When the decisive four-man group at Dwars door Vlaanderen formed on the Paterberg, it contained two rainbow jersey winners from the 2012 World Championships in Valkenburg. Philippe Gilbert, winner of the elite road race that day, was key to shredding the lead group, with the winner of the U23 title, Alexey Lutsenko, one of only three riders able to stay in touch.
In the end, both had to settle for the podium as tactics rather than legs decided the outcome, with Gilbert’s lesser-decorated Quick-Step Floors teammate Yves Lampaerts disappearing up the road in the final 10km.
Lutsenko, a great hope at Astana and seen as something of a successor to Alexander Vinokourov as the next star Kazakh rider, was greeted with high fives, cheers, and cries of ‘good job’ as he arrived back at the Astana bus after his trip to the podium.
‘Fifty-fifty’ was how the 24-year-old himself felt about his ride. “I’m happy with the podium because it’s a great result, but of course I’m slightly disappointed because it could have been better and maybe I could have won this race today, because I felt really good,” he told Cyclingnews and a Belgian reporter.
“But Quick-Step was clearly the strongest team, they had two guys at the front and that made it really hard to invent something. It was a good result, though, and a good performance, and I hope that I can get even more out of the coming races.”
Lutsenko’s performance was all the more impressive given the amount of work he had to do for teammate Matti Breschel. The pair found themselves at the head of affairs when Gilbert attacked on the Berendries with over 75km remaining, and Lutsenko set about doing long turns to help the lead group of nearly 20 maintain its advantage.

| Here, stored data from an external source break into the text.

Relaxed structures: P63mc CdSe(0001)A on R-3c Al2O3(0001)

4 cells of CdSe(0001)A on 3 of Al2O3(0001), with [2-1-10] along [10-10]; the film is strained by −5.0% and −5.0% in the plane and +4.5% along its normal. The learned potential PET-MAD placed the film on the substrate, for up to three pairs of terminations. DFT then relaxed up to 6 Å on each side of the interface, with the rest of the substrate held and the rest of the film rigid, and the same atoms of each slab alone.

The interface (48 Al, 28 Cd, 72 O and 28 Se atoms), relaxed in r2SCAN+rVV10:
176
Lattice="0 8.2256 0 -7.1236 -4.1128 0 0 0 56" pbc="T T F"
Al -2.374 -1.37 7.313
Al -4.748 2.742 7.313
Al 0.001 2.742 7.313
O -6.32 -2.845 7.506
O -4.053 -1.332 7.505
O -6.249 0.062 7.506
O -1.5 0.062 7.506
O -3.945 1.268 7.506
O -6.427 2.781 7.505
O -1.678 2.781 7.505
O -3.874 4.175 7.506
O -1.571 5.381 7.506
Al -2.374 1.37 8.388
Al -4.749 5.483 8.388
Al 0 5.483 8.388
Al -4.749 0 8.652
Al 0 0 8.652
Al -2.374 4.112 8.652
O -5.489 -1.463 9.652
O -3.112 0.089 9.652
O -5.646 1.371 9.653
O -0.896 1.371 9.653
O -3.115 2.649 9.652
O -5.486 4.202 9.652
O -0.737 4.202 9.652
O -3.271 5.484 9.653
O -0.74 6.762 9.652
Al -4.749 2.741 10.527
Al 0 2.741 10.527
Al -2.374 6.854 10.527
Al -4.749 -2.742 10.984
Al -2.375 1.371 10.984
Al 0 5.484 10.984
O -6.396 -2.631 11.829
O -3.829 -1.371 11.829
O -6.396 -0.111 11.829
O -1.647 -0.111 11.829
O -4.022 1.482 11.829
O -6.203 2.742 11.829
O -1.454 2.742 11.829
O -4.022 4.001 11.829
O -1.647 5.595 11.829
Al -4.749 0 12.668
Al 0 0 12.668
Al -2.374 4.113 12.668
Al -2.374 -1.371 13.15
Al -4.749 2.742 13.15
Al 0 2.742 13.15
O -5.476 -1.259 13.988
O -3.295 0 13.988
O -5.476 1.26 13.988
O -0.727 1.259 13.988
O -3.102 2.853 13.988
O -5.669 4.113 13.988
O -0.92 4.113 13.988
O -3.102 5.372 13.988
O -0.727 6.966 13.988
Al -4.749 -2.742 14.826
Al -2.374 1.371 14.826
Al 0 5.484 14.826
Al -4.749 0 15.309
Al 0 0 15.309
Al -2.374 4.113 15.309
O -6.203 -2.742 16.147
O -4.022 -1.482 16.147
O -6.396 0.111 16.147
O -1.647 0.111 16.147
O -3.829 1.371 16.147
O -6.396 2.63 16.147
O -1.647 2.631 16.147
O -4.022 4.224 16.147
O -1.454 5.484 16.147
Al -2.374 -1.371 16.985
Al -4.749 2.742 16.985
Al 0 2.742 16.985
Al -4.749 -2.742 17.468
Al -2.374 1.371 17.468
Al 0 5.484 17.468
O -5.669 -1.371 18.306
O -3.102 -0.111 18.306
O -5.476 1.482 18.306
O -0.727 1.482 18.306
O -3.295 2.742 18.306
O -5.476 4.001 18.306
O -0.727 4.001 18.306
O -3.102 5.595 18.306
O -0.92 6.855 18.306
Al -4.724 -0.003 19.168
Al -2.385 4.138 19.172
Al -0.016 8.204 19.169
Al -7.123 -1.371 19.488
Al -2.376 -1.372 19.653
Al -4.748 2.743 19.651
O -6.406 -2.752 20.544
O -4.025 -1.27 20.458
O -6.286 -0.054 20.527
O -1.46 0.008 20.461
O -4.02 1.259 20.492
O -1.553 2.804 20.542
O -6.397 2.855 20.493
O -3.828 4.113 20.502
O -1.637 5.371 20.457
Al -2.39 1.312 21.527
Al -4.69 5.503 21.543
Al -0.042 5.521 21.521
Al -4.692 -0.018 21.792
Al -2.388 4.173 21.807
Al -0.042 8.18 21.798
Al -0.001 2.734 21.989
O -5.493 -1.415 22.578
O -5.609 1.315 22.633
O -0.859 1.348 22.599
O -3.091 2.708 22.648
O -0.768 4.176 22.581
O -3.142 0.052 22.658
O -5.555 4.191 22.655
O -3.217 5.49 22.664
O -0.762 6.799 22.653
Al -4.754 2.732 23.18
Al -2.369 -1.361 23.398
Cd -6.26 0.478 24.807
Cd -2.114 2.45 24.825
Cd -6.037 -3.232 24.887
Se -4.517 -1.299 25.516
Se -1.322 0.117 25.501
Se -1.564 4.87 25.523
Se -4.78 2.649 25.587
Cd -4.825 -1.467 28.082
Cd -1.343 0.363 28.112
Cd -1.336 4.628 28.089
Cd -4.845 2.629 28.386
Se -6.085 -3.491 29.178
Se -6.091 0.524 29.197
Se -2.405 2.512 29.185
Se -2.522 6.615 29.27
Cd -6.045 0.527 31.836
Cd -2.484 2.584 31.836
Cd -6.045 4.64 31.836
Cd -2.484 6.696 31.836
Se -4.858 -1.528 32.896
Se -1.296 0.528 32.896
Se -4.858 2.584 32.896
Se -1.296 4.641 32.896
Cd -4.857 -1.529 35.523
Cd -1.295 0.528 35.523
Cd -4.857 2.584 35.523
Cd -1.295 4.641 35.523
Se -6.045 0.529 36.581
Se -2.483 2.585 36.581
Se -6.045 4.641 36.581
Se -2.483 6.698 36.581
Cd -6.045 0.527 39.203
Cd -2.484 2.584 39.203
Cd -6.045 4.64 39.203
Cd -2.484 6.696 39.203
Se -4.858 -1.528 40.263
Se -1.296 0.528 40.263
Se -4.858 2.584 40.263
Se -1.296 4.641 40.263
Cd -4.857 -1.529 42.89
Cd -1.295 0.528 42.89
Cd -4.857 2.584 42.89
Cd -1.295 4.641 42.89
Se -2.484 2.579 43.902
Se -6.049 4.641 43.941
Se -2.483 6.703 43.893
Se -6.036 0.528 44.003
Cd -2.42 -1.375 46.504
Cd -2.431 2.431 46.517
Cd -5.839 0.547 46.637
Cd -6.212 4.635 46.581
Se -1.221 4.639 47.475
Se -4.831 -1.597 47.745
Se -1.334 0.525 47.839
Se -4.828 2.666 47.778
Cd -3.456 4.665 48.711

The strained slab of P63mc CdSe(0001)A alone (28 Cd and 28 Se atoms), relaxed in r2SCAN+rVV10:
56
Lattice="0 8.2256 0 -7.1236 -4.1128 0 0 0 38.4" pbc="T T F"
Cd -6.18 -3.394 7.555
Se -4.493 -1.528 7.614
Se -1.514 0.164 7.611
Cd -6.153 0.353 7.564
Cd -2.254 2.572 7.557
Se -1.487 4.967 7.616
Se -4.855 2.594 7.668
Cd -4.82 -1.546 10.24
Cd -1.339 0.458 10.238
Cd -1.334 4.673 10.242
Cd -4.865 2.572 10.334
Se -6.07 0.488 11.321
Se -2.456 2.568 11.321
Se -6.076 4.653 11.322
Se -2.499 6.68 11.392
Cd -6.053 0.507 13.965
Cd -2.491 2.563 13.965
Cd -6.053 4.62 13.965
Cd -2.491 6.676 13.965
Se -4.865 -1.549 15.025
Se -1.303 0.508 15.025
Se -4.865 2.564 15.025
Se -1.303 4.62 15.025
Cd -4.865 -1.549 17.652
Cd -1.303 0.507 17.652
Cd -4.865 2.564 17.652
Cd -1.303 4.62 17.652
Se -6.052 0.508 18.71
Se -2.49 2.564 18.71
Se -6.052 4.621 18.71
Se -2.49 6.677 18.71
Cd -6.053 0.507 21.332
Cd -2.491 2.563 21.332
Cd -6.053 4.62 21.332
Cd -2.491 6.676 21.332
Se -4.865 -1.549 22.392
Se -1.303 0.508 22.392
Se -4.865 2.564 22.392
Se -1.303 4.62 22.392
Cd -4.865 -1.549 25.019
Cd -1.303 0.507 25.019
Cd -4.865 2.564 25.019
Cd -1.303 4.62 25.019
Se -2.492 2.559 26.031
Se -2.491 6.683 26.022
Se -6.043 0.508 26.132
Se -6.057 4.62 26.07
Cd -2.427 -1.395 28.633
Cd -2.439 2.411 28.646
Cd -6.22 4.615 28.71
Cd -5.847 0.527 28.766
Se -1.229 4.619 29.604
Se -4.839 -1.618 29.874
Se -4.836 2.646 29.907
Se -1.342 0.504 29.968
Cd -3.464 4.644 30.84

The interface (48 Al, 28 Cd, 72 O and 28 Se atoms), relaxed in r2SCAN+rVV10:
176
Lattice="0 8.2256 0 -7.1236 -4.1128 0 0 0 57.6" pbc="T T F"
Al -2.374 -1.37 7.198
Al -4.748 2.742 7.198
Al 0.001 2.742 7.198
O -6.32 -2.845 7.391
O -4.053 -1.332 7.39
O -6.249 0.062 7.39
O -1.5 0.062 7.39
O -3.945 1.268 7.391
O -6.427 2.781 7.39
O -1.678 2.781 7.39
O -3.874 4.175 7.39
O -1.571 5.381 7.391
Al -2.374 1.37 8.273
Al -4.749 5.483 8.273
Al 0 5.483 8.273
Al -4.749 0 8.536
Al 0 0 8.536
Al -2.374 4.112 8.536
O -5.489 -1.463 9.537
O -3.112 0.089 9.537
O -5.646 1.371 9.538
O -0.896 1.371 9.538
O -3.115 2.649 9.537
O -5.486 4.202 9.537
O -0.737 4.202 9.537
O -3.271 5.484 9.538
O -0.74 6.762 9.537
Al -4.749 2.741 10.412
Al 0 2.741 10.412
Al -2.374 6.854 10.412
Al -4.749 -2.742 10.869
Al -2.375 1.371 10.869
Al 0 5.484 10.869
O -6.396 -2.631 11.714
O -3.829 -1.371 11.714
O -6.396 -0.111 11.714
O -1.647 -0.111 11.714
O -4.022 1.482 11.714
O -6.203 2.742 11.714
O -1.454 2.742 11.714
O -4.022 4.001 11.714
O -1.647 5.595 11.714
Al -4.749 0 12.552
Al 0 0 12.552
Al -2.374 4.113 12.552
Al -2.374 -1.371 13.035
Al -4.749 2.742 13.035
Al 0 2.742 13.035
O -5.476 -1.259 13.873
O -3.295 0 13.873
O -5.476 1.26 13.873
O -0.727 1.259 13.873
O -3.102 2.853 13.873
O -5.669 4.113 13.873
O -0.92 4.113 13.873
O -3.102 5.372 13.873
O -0.727 6.966 13.873
Al -4.749 -2.742 14.711
Al -2.374 1.371 14.711
Al 0 5.484 14.711
Al -4.749 0 15.194
Al 0 0 15.194
Al -2.374 4.113 15.194
O -6.203 -2.742 16.032
O -4.022 -1.482 16.032
O -6.396 0.111 16.032
O -1.647 0.111 16.032
O -3.829 1.371 16.032
O -6.396 2.63 16.032
O -1.647 2.631 16.032
O -4.022 4.224 16.032
O -1.454 5.484 16.032
Al -2.374 -1.371 16.87
Al -4.749 2.742 16.87
Al 0 2.742 16.87
Al -4.749 -2.742 17.352
Al -2.374 1.371 17.352
Al 0 5.484 17.352
O -5.669 -1.371 18.19
O -3.102 -0.111 18.19
O -5.476 1.482 18.19
O -0.727 1.482 18.19
O -3.295 2.742 18.19
O -5.476 4.001 18.19
O -0.727 4.001 18.19
O -3.102 5.595 18.19
O -0.92 6.855 18.19
Al -4.749 0.011 19.044
Al -7.114 4.107 19.043
Al -2.385 4.107 19.044
Al -2.375 -1.371 19.465
Al -4.749 2.742 19.516
Al 0 2.742 19.482
O -4.009 1.26 20.345
O -6.403 2.842 20.345
O -3.836 4.124 20.345
O -6.396 -2.825 20.374
O -3.982 -1.29 20.4
O -6.229 -0.013 20.375
O -1.501 -0.019 20.399
O -1.624 2.838 20.375
O -1.643 5.423 20.401
Al -7.105 1.386 21.389
Al -2.397 1.381 21.39
Al -4.747 5.46 21.389
Al -4.75 0.019 21.651
Al -7.108 4.105 21.65
Al -2.391 4.102 21.652
Al -2.374 -1.37 22.389
O -5.439 -1.408 22.522
O -3.186 0.11 22.533
O -5.615 1.332 22.488
O -0.876 1.303 22.522
O -3.096 2.697 22.489
O -5.539 4.197 22.486
O -0.809 4.22 22.522
O -3.251 5.413 22.531
O -0.686 6.818 22.533
Al 0 2.742 22.562
Al -4.75 2.743 22.928
Se -4.77 2.753 25.359
Cd -3.63 0.822 26.783
Cd -7.015 2.765 26.791
Cd -3.658 4.696 26.793
Se -2.4 -1.359 27.605
Cd -0.002 2.805 27.924
Se -5.875 0.833 28.247
Se -2.489 2.763 28.223
Se -5.919 4.74 28.218
Cd -2.41 -1.353 30.588
Cd -5.966 -3.42 30.803
Cd -5.968 0.713 30.823
Cd -2.423 2.76 30.807
Se -3.596 0.706 31.814
Se -0.035 2.763 31.814
Se -3.596 4.819 31.814
Se -0.035 6.875 31.814
Cd -3.597 0.705 34.437
Cd -0.036 2.761 34.437
Cd -3.597 4.817 34.437
Cd -0.036 6.874 34.437
Se -5.971 -3.407 35.497
Se -2.41 -1.351 35.497
Se -5.971 0.706 35.497
Se -2.41 2.762 35.497
Cd -5.971 -3.408 38.124
Cd -2.409 -1.351 38.124
Cd -5.971 0.705 38.124
Cd -2.409 2.762 38.124
Se -3.596 0.706 39.182
Se -0.035 2.763 39.182
Se -3.596 4.819 39.182
Se -0.035 6.875 39.182
Cd -3.597 0.705 41.804
Cd -0.036 2.761 41.804
Cd -3.597 4.817 41.804
Cd -0.036 6.874 41.804
Se -5.971 -3.407 42.864
Se -2.41 -1.351 42.864
Se -5.971 0.706 42.864
Se -2.41 2.762 42.864
Cd -5.97 -3.401 45.486
Cd -2.405 -1.357 45.489
Cd -5.986 0.709 45.489
Cd -2.4 2.776 45.488
Se -3.598 0.711 46.477
Se -0.031 2.759 46.569
Se -3.604 4.821 46.565
Se -0.033 6.887 46.563
Cd -3.595 0.711 49.103
Cd -0.248 3.115 49.159
Cd -3.183 4.825 49.154
Cd -0.238 6.523 49.151
Se -2.444 -1.277 50.356
Se -5.894 0.704 50.353
Se -2.455 2.701 50.362

The strained slab of P63mc CdSe(0001)A alone (28 Cd and 28 Se atoms), relaxed in r2SCAN+rVV10:
56
Lattice="0 8.2256 0 -7.1236 -4.1128 0 0 0 38.4" pbc="T T F"
Se -2.391 -1.269 6.587
Cd -3.401 0.48 8.355
Cd -3.379 5.261 8.448
Cd -0.384 6.947 8.373
Cd -0.027 2.837 9.229
Se -5.87 0.933 9.373
Se -2.578 2.856 9.377
Se -5.869 4.749 9.378
Se -2.368 -1.195 10.094
Cd -5.976 -3.412 12.095
Cd -5.97 0.736 12.1
Cd -2.436 2.771 12.099
Cd -2.423 -1.348 12.569
Se -3.608 0.717 13.265
Se -0.046 2.774 13.265
Se -3.608 4.83 13.265
Se -0.046 6.886 13.265
Cd -3.609 0.716 15.888
Cd -0.047 2.772 15.888
Cd -3.609 4.829 15.888
Cd -0.047 6.885 15.888
Se -5.983 -3.396 16.948
Se -2.421 -1.34 16.948
Se -5.983 0.717 16.948
Se -2.421 2.773 16.948
Cd -5.983 -3.396 19.575
Cd -2.421 -1.34 19.575
Cd -5.983 0.716 19.575
Cd -2.421 2.773 19.575
Se -3.608 0.717 20.633
Se -0.046 2.774 20.633
Se -3.608 4.83 20.633
Se -0.046 6.886 20.633
Cd -3.609 0.716 23.255
Cd -0.047 2.772 23.255
Cd -3.609 4.829 23.255
Cd -0.047 6.885 23.255
Se -5.983 -3.396 24.315
Se -2.421 -1.34 24.315
Se -5.983 0.717 24.315
Se -2.421 2.773 24.315
Cd -5.981 -3.39 26.936
Cd -2.417 -1.345 26.94
Cd -5.997 0.72 26.94
Cd -2.411 2.787 26.939
Se -3.61 0.723 27.928
Se -0.042 2.77 28.02
Se -3.615 4.832 28.016
Se -0.044 6.898 28.015
Cd -3.606 0.722 30.554
Cd -0.259 3.126 30.61
Cd -3.195 4.836 30.605
Cd -0.25 6.534 30.602
Se -2.456 -1.265 31.807
Se -5.906 0.715 31.804
Se -2.466 2.712 31.813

When it came to the Paterberg, however, it became clear he was the stronger of the two.
“Initially I was helping Matti Breschel, and I took the initiative and tried to work at the front of the group, but when Gilbert went on the Paterberg, I simply followed and it was down to four of us – and then there was no time to think about Matti. I just tried to do my own race from then on, and it worked well,” said Lutsenko, who was subsequently outmanoeuvred in the closing stages.
“It was a long and hard race, and I thought if I attacked I’d spend too much energy – possibly for nothing, so I preferred to wait for a sprint, because I was quite confident in myself and my sprint. As it turned out, when Lampaerts attacked, he went away, and we were left as three. In a sprint of three normally I’d think I could do it but Gilbert attacked a bit earlier, and I could not catch his wheel, but that’s how it is.”
A burgeoning cobbled classics talent
The Ardennes Classics have featured heavily on Lutsenko’s race programme since he turned pro with Astana in 2013, but he also feels right at home on the cobbles, which are becoming an increasingly important part of his career.
Whereas he failed to finish Liege-Bastogne-Liege on his first two appearances in 2013 and 2014, his introduction to the Tour of Flanders has been much more promising – 22nd in 2015 and 14th last year.
“I really like the cobbled races, I’ve been doing them for a few years, getting more and more experienced,” he said.
“I have got to know these roads really well since U23 level. I used to race a lot in Belgium, so I know the roads and the climbs very well now, and those steep climbs between one and two kilometres suit me very well.”
Lutsenko will ride a fairly full Flemish Classics programme, with E3-Harelbeke next up on Friday, followed by Gent-Wevelgem on Sunday and De Ronde the following Sunday.
“Last year I was 14th at Flanders, and I don’t think that’s the limit for me. This year I’m even better prepared, and I have felt really good recently,” he added.
“This result will give me more confidence ahead of the next races, so we will see how it goes. I like these races a lot and I think there’s still room for improvement in the next years.”